### TASK INSTRUCTIONS
Print exactly what the entries say, line by line, from the first line down to the one with "AMSET 10.1 | - |", inclusive.

-------- DATA TO EXAMINE

DFT results

| Crystal | Symmetry | Case | Theory | Remark | Result | lab value |
|---|---|---|---|---|---|---|
| TlNiTiTe$_{3}$ | P2$_{1}$/m, No. 11 | - | r2SCAN+rVV10 | - | magnetic moment per atom 0.00 μB/atom | - |
| A15 Ti3Hg | Pm-3n | - | r2SCAN | - | V/N 17.3 Å^3/atom | volume = 17.44 Å³/atom (diffraction) |
| LaThBe4C4 | P4/mmm | - | isotropic Eliashberg theory in PBEsol | - | T$_{c}$ (isotropic Migdal–Eliashberg) 3.9 K | - |
| sulvanite-type Cu3VTe4 | P-43m | temperature: 300, bands: hse06, carriers: electrons, doping: 19 | perturbation theory (r2SCAN) | - | electronic contribution to the dielectric constant as entered in AMSET 10.1 | - |
| RbCd2Bi2 | I4/mmm | - | r2SCAN+rVV10 | - | calculated density 7.38 g cm⁻³; E$_{hull}$ (compound itself excluded from the hull) 22 meV atom⁻¹; E$_{coh}$ 1.97 eV per atom; electronic density of states at the Fermi level N(E$_{F}$) 0.41 per eV per atom | - |
| MgInCl$_{3}$ | Cmcm, No. 63 | - | r2SCAN+rVV10 | - | calculated bandgap 2.78 eV | - |
| NaNbTeS | P-3m1 | - | r2SCAN | - | calculated density 5.34 g cm⁻³; E$_{coh}$ 4.21 eV per atom | - |
| BaP$_{3}$ | C2/m, No. 12 | - | HSE06 | - | calculated bandgap 1.17 eV | - |
| Zn$_{2}$TiSnO$_{6}$ | R3, No. 146 | - | r2SCAN+rVV10 | - | E$_{f}$ -2.24 eV per atom | - |
| LiPdGa$_{2}$ | Fm-3m, No. 225 | - | r2SCAN | - | E$_{f}$ -0.52 eV per atom | - |
| PaRu2Ga | P4/mmm | - | r2SCAN | - | calculated density 12.58 g cm⁻³; E$_{coh}$ 6.09 eV per atom; electronic density of states at the Fermi level N(E$_{F}$) 0.221 per eV per atom | - |
| SrCa(TeO$_{3}$)$_{2}$ | P2$_{1}$/c, No. 14 | - | DD-r2SCANH with spin-orbit coupling | - | energy by which the lowest direct gap exceeds the band gap with the DD-r2SCANH functional 0.02 eV | - |
| Ag2CO3 | P21/m | - | a calculation of effective masses (r2SCAN on HSE06's structure, without spin-orbit coupling) | - | mean hole effective mass m$_{h}$* 1.30 m_0; electron DOS mass 0.86 m_0; minimum directional electron effective mass 0.40 m_0; electron effective mass in the heaviest direction 1.80 m_0; energy separation to the next conduction band at the CBM 1.98 eV; hole density-of-states effective mass 4.84 m_0 | - |
| Rb$_{2}$P$_{3}$ | Fmmm, No. 69 | - | r2SCAN+rVV10 | without LO-TO splitting | ω$_{max}$(Γ) 521 cm^-1 | - |
| TaNb$_{2}$ | I4/mmm, No. 139 | - | linear response in PBEsol | - | total EPC strength 1.11 | - |
| Sc$_{2}$HgH$_{2}$ | I4/mmm, No. 139 | - | phonons alone in r2SCAN, at 300 K | - | electron MFP at 300 K from r²SCAN 6.5 nm | - |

----------------

### ANSWER BOX
DFT results

| Crystal | Symmetry | Case | Theory | Remark | Result | lab value |
|---|---|---|---|---|---|---|
| TlNiTiTe$_{3}$ | P2$_{1}$/m, No. 11 | - | r2SCAN+rVV10 | - | magnetic moment per atom 0.00 μB/atom | - |
| A15 Ti3Hg | Pm-3n | - | r2SCAN | - | V/N 17.3 Å^3/atom | volume = 17.44 Å³/atom (diffraction) |
| LaThBe4C4 | P4/mmm | - | isotropic Eliashberg theory in PBEsol | - | T$_{c}$ (isotropic Migdal–Eliashberg) 3.9 K | - |
| sulvanite-type Cu3VTe4 | P-43m | temperature: 300, bands: hse06, carriers: electrons, doping: 19 | perturbation theory (r2SCAN) | - | electronic contribution to the dielectric constant as entered in AMSET 10.1 | - |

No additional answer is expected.